Which file extentions should be considered? If blank, consider all. Otherwise, consider all in the list. (E.g.: "h cpp c java")
use lscp;
my $preprocessor = lscp->new;
$preprocessor->setOption("logLevel", "error");
$preprocessor->setOption("inPath", "t/in/test2");
$preprocessor->setOption("outPath", "t/out/test2");
$preprocessor->setOption("isCode", 0);
$preprocessor->setOption("doTokenize", 0);
$preprocessor->setOption("doStemming", 1);
# And any other options you wish to set
$preprocessor->preprocess();
(See more usage patterns in the t
directory.)
To install this module type the following:
perl Makefile.PL
make
make test
make install
Or, if you need to install it to your local directory, type:
perl Makefile.PL PREFEX /usr/home/USERNAME/usr/local
make
make test
make install
Feel free to modify the functionality in lib/lscp.pm, which we hope you'll find straightforward.

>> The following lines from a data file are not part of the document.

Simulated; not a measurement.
{"formula": "Ca2LuWO6", "space_group": "C2/m", "property": "band gap", "method": {"name": "HSE06, without phonons or spin–orbit coupling", "program": "dft", "known_error": "In our one test on a magnet of a 4d or 5d metal HSE06's gap was about 2 eV wider than the measured one, and in 44 magnetic insulators of 3d metals it missed by 0.7 eV on average."}, "notes": ["Whether the gap is direct is judged in the zone of the magnetic cell, which is twice as large as the crystal's primitive cell and folds its bands.", "Spin–orbit coupling, which is left out, may change this gap.", "An atomic sphere holds only a third to three quarters of a 4d or 5d ion's spin.", "The remaining notes are on the crystal's structure and ground state.", "The gap in r²SCAN+U may be too narrow, but a U on Mo or W can also open a gap in a crystal that is really a metal.", "The magnetic orders were compared without spin–orbit coupling, which is strong on W, and can change which is lowest.", "r²SCAN+U can choose the wrong magnetic order, or give one to a crystal that really has none.", "A U can give moments to a compound with one d electron that really has none, as it does the metal SrVO₃, and VO₂, whose ions really pair."], "caution": "Some of these results are doubtful; see the notes after them.", "structure": {"cell": {"a": 9.683, "b": 5.751, "c": 5.672, "beta": 125.28}, "sites": [["Ca", "4i", 0.2484, 0, 0.718], ["Lu", "2a", 0, 0, 0], ["W", "2d", 0, 0.5, 0.5], ["O", "4i", 0.2712, 0, 0.1566], ["O", "8j", 0.0657, 0.2582, 0.3264]], "relaxed_in": "r²SCAN+U (U = 3 eV on W)", "starting_structure": "a calculated one from the Alexandria database"}, "values": {"band_gap_eV": 1.45, "gap_type": "indirect", "least_direct_gap_eV": 1.55, "band_gap_with_spin_orbit_eV": null, "sizes_of_the_largest_moments_within_atomic_spheres_μB": {"W": 0.42}}, "ground_state": {"method": "r²SCAN+U", "program": "dft", "energy_above_hull_meV_per_atom": 61, "band_gap_eV": 1.51, "band_gap_with_spin_orbit_eV": 1.48, "magnetic_order": "antiferromagnetic"}, "notes_on_the_results": {"notes": ["HSE06 can hold up moments and open a false gap in a compound of a 4d or 5d metal that is really a metal, as many ruthenates and molybdates are.", "HSE06 with spin–orbit coupling isn't set up here for magnets. The change that the coupling makes in r²SCAN+U would leave a gap of 1.42 eV, but what it does to this partly filled shell there needn't hold in HSE06.", "The remaining notes are on the crystal's structure and ground state.", "The lowest calculated mixture of competing phases rests on the fitted energy of W, with which that metal's compounds are usually off by 0.1 eV for each of its atoms, and seldom by over 0.3. Alloys and other metal-rich compounds of W are left out in r²SCAN+U, and one of them might lower the mixture."]}, "run_times": {"this_property": ["HSE06 single point with band energies, 2 runs (20 atoms, 36 k-points, bands at 9 k-points, spin-polarised): 39 to 56 s each on 16 vCPUs (AMD EPYC).", "PBEsol+U single point, 2 runs (20 atoms, 12 k-points, spin-polarised): 18 s each on 4 vCPUs (Intel Xeon).", "PBEsol+U search for the lowest filling of the orbitals (20 atoms, 12 k-points, spin-polarised, light settings): 92 s on 4 vCPUs (Intel Xeon).", "Together these used 34 vCPU-minutes."]}}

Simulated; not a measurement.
{"formula": "Na2Rh2SnO6", "space_group": "C2/m", "property": "refractive index and optical absorption", "method": {"name": "r²SCAN by independent particles, moved to HSE06's gap, without excitons, local fields, phonons or spin–orbit coupling", "program": "dft", "known_error": "In our tests on 54 crystals with direct gaps over 1.2 eV, it missed the refractive index measured below the gap by 3% on average, while Abbe numbers were about a quarter too high, and absorption near the edge was often only half the measured."}, "notes": ["If this gap lies between the filled and the empty d levels of Rh, excitations within that shell can absorb light far below it.", "The onsets share the error of HSE06's gap. In our tests on 13 compounds of Ru, Rh or Os without moments, to which it gave under 2.3 eV, HSE06's gap was always wider than the measured one, by 0.35 eV on average.", "Coordinates of k are in the reciprocal axes of the conventional cell.", "The remaining notes are on the crystal's structure and ground state.", "In our tests on compounds of Rh, Ir, Pd, Pt or Au with oxygen or a halogen, the gap in r²SCAN was typically 30 to 50% narrower than HSE06's, which may itself be too wide."], "structure": {"cell": {"a": 5.345, "b": 9.353, "c": 5.719, "beta": 109.93}, "sites": [["Na", "4g", 0, 0.1734, 0], ["Rh", "4h", 0, 0.334, 0.5], ["Sn", "2c", 0, 0, 0.5], ["O", "4i", 0.2606, 0, 0.303], ["O", "8j", 0.2357, 0.171, 0.6943]], "relaxed_in": "r²SCAN", "starting_structure": "a calculated one from the Alexandria database"}, "values": {"refractive_index_at_long_wavelengths": 2.1, "electronic_permittivity": 4.39, "refractive_index_at_589_nm": 2.16, "refractive_index_at_589_nm_by_polarisation": {"perpendicular to the ab plane": 1.95, "along b": 2.26, "along a": 2.27}, "birefringence_at_long_wavelengths": 0.284, "birefringence_at_589_nm": 0.323, "abbe_number": 22, "onset_of_direct_absorption_at_1_per_μm_eV": 3.85, "onset_above_band_gap_eV": 0.16, "onset_of_direct_absorption_at_10_per_μm_eV": 4.38, "direct_absorption_at_589_nm_per_μm": 0, "efficiency_of_an_ideal_solar_cell_0.5_μm_thick_by_direct_absorption_percent": 0.2}, "ground_state": {"method": "r²SCAN", "program": "dft", "energy_above_hull_meV_per_atom": 12, "magnetic_order": "none"}, "notes_on_the_results": {"notes": ["Every transition is moved up by 1.60 eV, which makes the least direct gap 3.77 eV, as in HSE06. The band gap in HSE06 is 3.68 eV, and without phonons nothing is absorbed between the two.", "The transition across r²SCAN's least direct gap, at a point near k = (0.21, 1, 0.31), is forbidden or nearly so: its Kane energy 2|p|²/m is under 0.01 eV. The first transition at that point whose mean Kane energy is 1 eV or more lies 2.36 eV higher.", "The polarisations' onsets lie close together: their spread, from where one reaches 1 per μm to where all do, is 0.05 eV.", "Up to 11 eV, the mean ε₂, smoothed by 0.1 eV, has peaks of 4.1 at 4.8 eV, 5.8 at 6.3 eV and 8.5 at 7.3 eV."]}, "run_times": {"this_property": ["HSE06 single point with band energies (11 atoms, 80 k-points, bands at 8 k-points): 13 s on 16 vCPUs (Intel Xeon).", "r²SCAN single point with independent-particle optics (11 atoms, 120 k-points, 60-point k-mesh for the optics, 92 bands, k·p interpolation between the k-points): 89 s on 4 vCPUs (Intel Xeon).", "r²SCAN single point with independent-particle optics (11 atoms, 120 k-points, 1 k-point for the optics, 26 empty bands): 24 s on 4 vCPUs (Intel Xeon).", "Together these used 11 vCPU-minutes."]}}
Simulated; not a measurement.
{"formula": "Li2NiO3", "space_group": "C2/m", "property": "large polarons", "method": {"name": "r²SCAN+U (U = 2.4 eV on Ni), by Fröhlich's model and Feynman's solution of it, from the band masses, the Born charges and the vibrations at Γ", "program": "dft", "known_error": "In our tests on six simple semiconductors and halides, the electrons' coupling lay within 20% of the value that follows from measurements in five (listed by Devreese, arXiv:cond-mat/0004497) and was half of it in CuCl (whose measured phonon we took from memory), and holes, edges of d or f bands and compounds of Pb, Bi or Po weren't tested."}, "notes": ["Masses are in electron masses, at the polar phonons' energy from each band edge, and α is the Fröhlich coupling. The model leaves out short-range forces, which can trap a carrier whatever its α.", "Here k is in the reciprocal vectors of the cell that is given.", "The remaining notes are on the crystal's structure and ground state.", "In a compound of low-spin Fe, Co or Ni without moments, the gap in r²SCAN+U can be too wide as well as too narrow."], "structure": {"cell": {"a": 4.838, "b": 8.369, "c": 4.943, "beta": 109.28}, "sites": [["Li", "2a", 0, 0, 0], ["Li", "2d", 0, 0.5, 0.5], ["Li", "4g", 0, 0.3374, 0], ["Ni", "4h", 0, 0.1669, 0.5], ["O", "4i", 0.2185, 0, 0.725], ["O", "8j", 0.2469, 0.1787, 0.2781]], "relaxed_in": "r²SCAN+U (U = 2.4 eV on Ni)", "starting_structure": "a calculated one from the Materials Project"}, "values": {"electron_frohlich_coupling": 1.75, "electron_polaron_binding_meV": 116, "electron_polaron_mass_m_e": 2.4, "hole_frohlich_coupling": 2.04, "hole_polaron_binding_meV": 136, "hole_polaron_mass_m_e": 3.5, "mean_longitudinal_polar_phonon_meV": 65}, "ground_state": {"method": "r²SCAN+U", "program": "dft", "energy_above_hull_meV_per_atom": 0, "magnetic_order": "none"}, "notes_on_the_results": {"notes": ["ε∞ is 6.59 and ε₀ is 15.8, and 1/ε∞ − 1/ε₀, as a mean over directions, is 0.0903. The longitudinal polar modes that screen most lie between 38 and 86 meV.", "Electrons, at a point near k = (0.15, 1, 0.38): the conductivity mass is 1.7, and α uses ⟨√m⟩² = 1.8. Summed over the polar modes, α is 1.75, and with a mean phonon of 65 meV the length √(ħ/2mω) is 5.8 Å. That is only a few atomic spacings, so the model's values are rough. The polaron is bound by 116 meV, and its mass is 2.4.", "Holes, at a point near k = (0.25, 1, −0.25): the conductivity mass is 2.2, and α uses ⟨√m⟩² = 2.4. Summed over the polar modes, α is 2.04, and with a mean phonon of 65 meV the length √(ħ/2mω) is 5.0 Å. The polaron is bound by 136 meV, and its mass is 3.5. By direction and band, the masses run from about 1.4 to 4.7 or more, so one mass stands for them only roughly. So heavy a carrier, with so short a length, may really be a small polaron, which this model doesn't describe. Another valley at a point near k = (0.24, 0, −0.02), 0.14 eV further from the gap, is left out."]}, "run_times": {"this_property": ["r²SCAN+U DFPT Γ-point phonons, permittivity and Born charges with their ground state (12 atoms, 180 k-points, further k-points of its own for the field's response): 31 s on 16 vCPUs (AMD EPYC).", "r²SCAN+U single point with band energies, 2 runs (12 atoms, 448 k-points): 9 s (bands at 197 k-points) and 9 s (bands at 196 k-points) on 16 vCPUs (AMD EPYC).", "r²SCAN+U single point with band energies, 7 runs (12 atoms, 448 k-points): from 11 s to 15 s (both of those: bands at 10 k-points) on 4 vCPUs (AMD EPYC), summing to 91 s.", "Together these used 19 vCPU-minutes."]}}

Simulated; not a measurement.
{"formula": "TmBi2O4Br", "space_group": "P4/mmm", "property": "band gap under pressure", "method": {"name": "r²SCAN, from cells of slightly less and more volume with the shape and atoms relaxed, at 0 K", "program": "our DFT code", "known_error": "In our tests of r²SCAN on nine mostly stiff crystals without moments, the gap's dE/d ln V was on average 1.0 eV from the measured one and its dE/dP 7 meV per GPa, though a soft crystal's error per GPa can be many times that; none of those tests used our PAW files with 4f in the core."}, "notes": ["With 4f held in the core, the band edges are those of the other electrons, and the real crystal may have a 4f level between them.", "The slopes leave out spin–orbit coupling, which can change them.", "The remaining notes are on the crystal's structure and ground state.", "Tm is calculated as trivalent, with its 4f electrons held in the core, so their moment and levels are left out. Its PAW file is pslibrary's, regenerated with an added f projector that was set by agreement with VASP.", "Tm's empty 4f level may really lie below the conduction band, and narrow the gap.", "The gap in r²SCAN is typically 20 to 30% too narrow, by our tests.", "With spin–orbit coupling a gap in r²SCAN is usually too narrow, so it needn't be nearer the real one than the gap without.", "The ground state's values with spin–orbit coupling are our DFT code's without it, plus the changes that VASP finds in r²SCAN, since our DFT code can't add it with our PAW files that hold 4f electrons in the core."], "caution": "The crystal's structure or ground state is in some doubt; see the notes after the results.", "values": {"gap_slope_with_pressure_meV_per_GPa": -35.2, "gap_slope_with_log_volume_eV": 2.42, "least_direct_gap_slope_with_log_volume_eV": 1.57, "hydrostatic_bulk_modulus_GPa": 68.7}, "structure": {"cell": {"a": 3.848, "c": 9.235}, "sites": [["Tm", "1a", 0, 0, 0], ["Bi", "2h", 0.5, 0.5, 0.2661], ["O", "4i", 0, 0.5, 0.1452], ["Br", "1b", 0, 0, 0.5]], "relaxed_in": "r²SCAN", "starting_structure": "a measured one from the Crystallography Open Database"}, "ground_state": {"method": "r²SCAN", "program": "our DFT code", "energy_above_hull_meV_per_atom": 0, "band_gap_eV": 1.88, "band_gap_with_spin_orbit_eV": 1.7, "magnetic_order_without_4f_moments": "none"}, "notes_on_the_results": {"notes": ["With 2% less and more volume (steps of 0.02 in ln V), and the shape and atoms relaxed, the pressure changes by +1.45 and −1.30 GPa, which is a bulk modulus of 68.7 GPa. Each 1% of volume changes a by 0.17% and c by 0.66%.", "The r²SCAN gap changes by −50 meV when squeezed and by +46 meV when stretched, so dE/d ln V is 2.42 eV and dE/dP is −35.2 meV per GPa.", "The least direct gap changes by −34 meV when squeezed and by +29 meV when stretched, so its dE/d ln V is 1.57 eV and its dE/dP is −22.8 meV per GPa.", "The remaining notes are on the crystal's structure and ground state.", "The ground state's band edges weren't searched for again with spin–orbit coupling, so its gap with that may be too wide."]}, "run_times": {"this_property": ["Our DFT code, r²SCAN relaxation in a fixed cell, 5 runs (8 atoms, 294 k-points): from 10 s (1 step) to 21 s (4 steps) on 4 vCPUs (AMD EPYC), summing to 76 s.", "Our DFT code, r²SCAN single point with band energies, 3 runs (8 atoms, 72 k-points, bands at 25 k-points): 8 to 9 s each on 4 vCPUs (AMD EPYC), summing to 25 s.", "Together these used 6.7 vCPU-minutes."]}}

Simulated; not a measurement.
{"formula": "LaRh2GeN", "space_group": "Cmcm", "property": "plasma frequency and Fermi velocity", "method": {"name": "r²SCAN", "program": "The DFT code and BoltzTraP2 26.3.1", "known_error": "In our tests on 28 metals, its plasma frequencies missed the measured ones by 13% in the median and were mostly too high, most of all in the magnets Fe and FeSn, at 1.7 and 2.6 times the measured."}, "notes": ["BoltzTraP2 interpolated the bands from 561 irreducible k-points. The sums over the Fermi surface are at 300 K, without spin–orbit coupling. The plasma frequency is Drude's, unscreened. All electrons are taken to have one mean free path λ, which isn't calculated. Correlations that make electrons heavier are left out."], "structure": {"cell": {"a": 3.73, "b": 12.014, "c": 7.248}, "sites": [["La", "4c", 0, 0.4633, 0.25], ["Rh", "8f", 0, 0.1648, 0.0479], ["Ge", "4c", 0, 0.7314, 0.25], ["N", "4a", 0, 0, 0]], "relaxed_in": "r²SCAN", "starting_structure": "a calculated one from the Alexandria database"}, "values": {"plasma_frequency_eV": 3.07, "rms_fermi_velocity_1e5_m_per_s": 2.94, "resistivity_times_mean_free_path_1e-16_ohm_m2": 16.9, "lowest_plasma_frequency_eV": 2.81, "highest_plasma_frequency_eV": 3.28, "resistivity_times_mean_free_path_along_best_axis_1e-16_ohm_m2": 14.6, "resistivity_times_mean_free_path_along_worst_axis_1e-16_ohm_m2": 19.2}, "ground_state": {"method": "r²SCAN", "program": "dft", "energy_above_hull_meV_per_atom": 74, "magnetic_order": "none"}, "notes_on_the_results": {"notes": ["The plasma frequency is 3.28 eV along c, 3.10 along a and 2.81 along b, with a root mean square of 3.07. On their own k-mesh, these sums have 0.68 states per eV and atom at the Fermi level.", "The resistivity times λ is 14.6 × 10⁻¹⁶ Ω m² along c, 17.7 along a and 19.2 along b, with a harmonic mean of 16.9."]}, "run_times": {"this_property": ["r²SCAN single point with band energies, 5 runs (10 atoms, 288 k-points): from 11 s (bands at 102 k-points) to 20 s (bands at 320 k-points) on 16 vCPUs (AMD EPYC), summing to 71 s.", "BoltzTraP2, band interpolation and Boltzmann transport, 3 runs (10 atoms): from 3 s (6 bands, 102 irreducible k-points) to 5 s (6 bands, 561 irreducible k-points) on 4 vCPUs (AMD EPYC), summing to 11 s.", "Together these used 20 vCPU-minutes."]}}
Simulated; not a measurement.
{"formula": "K2TiH2F8", "space_group": "P2_1/c", "property": "electric field gradients and quadrupole couplings", "method": {"name": "r²SCAN", "program": "dft", "known_error": "In our tests on 74 crystals, 83 quadrupole couplings of various elements lay typically 10% from the measured ones, and within 25% four times in five, though small ones can be far off."}, "notes": ["The gradients are for atoms at rest. Vzz is the tensor's principal value of largest size. A coupling is the size of eQVzz/h, for the isotope's tabulated quadrupole moment Q (Stone, IAEA, INDC(NDS)-0833, 2021). A site's number counts its element's sites in the structure's order.", "Our tests had no ²H.", "The remaining notes are on the crystal's structure and ground state.", "The gap of a halide in r²SCAN is typically 25 to 35% too narrow, by our tests."], "values": {"sites": {"K": {"Vzz_1e21_V_per_m2": -1.23, "asymmetry": 0.23, "isotope": "39K", "quadrupole_coupling_size_MHz": 1.8, "highest_NQR_line_MHz": 0.907}, "Ti": {"Vzz_1e21_V_per_m2": 4.57, "asymmetry": 0.13, "Vzz_axis": "towards a neighbouring F", "isotope": "49Ti", "quadrupole_coupling_size_MHz": 27.3, "highest_NQR_line_MHz": 5.84}, "H": {"Vzz_1e21_V_per_m2": 3.04, "asymmetry": 0.01, "isotope": "2H", "quadrupole_coupling_size_MHz": 0.21, "highest_NQR_line_MHz": 0.158}, "F1": {"Vzz_1e21_V_per_m2": 4.76, "asymmetry": 0.78}, "F2": {"Vzz_1e21_V_per_m2": 3.96, "asymmetry": 0.61}, "F3": {"Vzz_1e21_V_per_m2": 4.0, "asymmetry": 0.65}, "F4": {"Vzz_1e21_V_per_m2": 20.2, "asymmetry": 0.02}}}, "structure": {"cell": {"a": 5.313, "b": 7.976, "c": 8.53, "beta": 92.21}, "sites": [["K", "4e", 0.4299, 0.188, 0.7121], ["Ti", "2a", 0, 0, 0], ["H", "4e", 0.1357, 0.6597, 0.0522], ["F", "4e", 0.0914, 0.2292, 0.9646], ["F", "4e", 0.1776, 0.0036, 0.1918], ["F", "4e", 0.2864, 0.5695, 0.4021], ["F", "4e", 0.2964, 0.6035, 0.0592]], "relaxed_in": "r²SCAN", "starting_structure": "a guess, made by putting other elements into another crystal's structure, and relaxing or resizing it with learned potentials"}, "ground_state": {"method": "r²SCAN", "program": "dft", "energy_above_hull_meV_per_atom": 1, "magnetic_order": "none"}, "notes_on_the_results": {"notes": ["Among the atoms of Ti, Vzz lies along 2 different directions."]}, "run_times": {"this_property": ["r²SCAN single point with electric field gradients (26 atoms, 112 k-points): 11 s on 16 vCPUs (Intel Xeon)."]}}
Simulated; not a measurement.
{"formula": "NbVGaC", "space_group": "P-6m2", "property": "Bader charges", "method": {"name": "r²SCAN, with Bader's analysis of the density", "program": "our DFT code", "known_error": "In our tests on over 100 crystals, our DFT code's and VASP's mean charges of an element differed by 0.01 e in the median, and by about 0.3 e at most, in perchlorates, where our DFT code's match a calculation with all the electrons."}, "notes": ["A Bader charge is not an oxidation state: in a salt it's usually smaller, and in an alloy it also counts how the atoms share the space.", "Our own script averages the atoms' charges, and gives any maximum of the density on a bond between two like atoms of a non-metal or metalloid to those atoms.", "Electrons between the atoms, as in an electride, count as an atom's unless the density has a maximum there."], "caution": "The crystal's structure or ground state is in some doubt; see the notes after the results.", "structure": {"cell": {"a": 3.039, "c": 13.177}, "sites": [["Nb", "2g", 0, 0, 0.3317], ["V", "2h", "1/3", "2/3", 0.1561], ["Ga", "1a", 0, 0, 0], ["Ga", "1d", "1/3", "2/3", 0.5], ["C", "2i", "2/3", "1/3", 0.2335]], "relaxed_in": "r²SCAN", "starting_structure": "a calculated one from the Open Quantum Materials Database"}, "values": {"mean_charges_e": {"Nb": 1.21, "V": 1.25, "Ga": -0.65, "C": -1.82}, "mean_basin_volumes_Å3": {"Nb": 13.5, "V": 9.6, "Ga": 18.7, "C": 10.9}}, "ground_state": {"method": "r²SCAN", "program": "our DFT code", "energy_above_hull_meV_per_atom": 31, "magnetic_order": "antiferromagnetic", "kind_of_order_is_decided_in_this_method": false}, "notes_on_the_results": {"notes": ["The remaining notes are on the crystal's structure and ground state.", "The magnetic order is undecided, since the lowest states are too close to rank with confidence. Only some starts reach its moments, and DFT often gives such a metal moments that the real one lacks, so this one's may not be real."]}, "run_times": {"this_property": ["Our DFT code, r²SCAN single point with Bader charges (16 atoms, 512 k-points, spin-polarised): 1.9 min on 16 vCPUs (Intel Xeon)."]}}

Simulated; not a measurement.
{"formula": "YNb3S6", "space_group": "P6_3/mcm", "property": "band gap", "method": {"name": "HSE06, without phonons or spin–orbit coupling, but for the values that name the coupling", "program": "dft"}, "values": {"band_gap_eV": 0.85, "gap_type": "indirect", "valence_top_at": "Γ", "conduction_bottom_at": "M", "least_direct_gap_eV": 1.43, "least_direct_gap_at": "Γ", "band_gap_with_spin_orbit_eV": 0.85}, "structure": {"cell": {"a": 5.821, "c": 13.78}, "sites": [["Y", "2b", 0, 0, 0], ["Nb", "2a", 0, 0, 0.25], ["Nb", "4c", "1/3", "2/3", 0.25], ["S", "12k", 0.3374, 0, 0.136]], "relaxed_in": "r²SCAN", "starting_structure": "a guess, made by putting other elements into another crystal's structure, and relaxing or resizing it with learned potentials"}, "ground_state": {"method": "r²SCAN", "program": "dft", "energy_above_hull_meV_per_atom": 0, "band_gap_eV": 0.52, "magnetic_order": "none"}, "notes_on_the_results": {"notes": ["Spin–orbit coupling doesn't change the gap in r²SCAN on this structure, and so is taken not to change HSE06's."], "on_the_method": {"known_error": "In our tests on 27 semiconductors to which it gave under 1 eV, HSE06 missed the measured gap by 0.2 eV on average."}}, "run_times": {"this_property": ["HSE06 single point with band energies (20 atoms, 50 k-points, bands at 3 k-points): 45 s on 16 vCPUs (AMD EPYC).", "HSE06 single point (20 atoms, 50 k-points): 68 s on 16 vCPUs (AMD EPYC).", "r²SCAN+SOC single point with band energies (20 atoms, 50 k-points, with a search for the band edges over many further k-points): 17 s on 16 vCPUs (AMD EPYC).", "Together these used 35 vCPU-minutes.", "Of these, the runs added for a study of the band edges with spin–orbit coupling (methods run: r²SCAN+SOC) used 4.5 vCPU-minutes.", "A calculation may also rest on runs that weren't added for it."]}}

Also, feel free to add additional test cases in the "t" directory. To do so, perform the following steps.
-
Create a .t script in the ./t directory, with similar structure to an existing test script.
-
Input files into the
./t/in/testX
directory, which your test will use as input file to preprocess. -
Put the desired result of the preprocessing in
./t/oracle/testX
directory.
This way, your script can match the actual output against the desired output to
determine if the test passes or not, using the Test::Files::compare_ok()
sub.
This module requires these other modules and libraries:
File::Basename
File::Find
File::Slurp
Lingua::Stem
FindBin
Log::Log4perl qw(:easy)
Test::Files
Easily install these on your system with:
cpanm Module::Name
Copyright (C) 2012 by Stephen W. Thomas sthomas@cs.queensu.ca
This library is free software; you can redistribute it and/or modify it under the same terms as Perl itself, either Perl version 5.10.1 or, at your option, any later version of Perl 5 you may have available.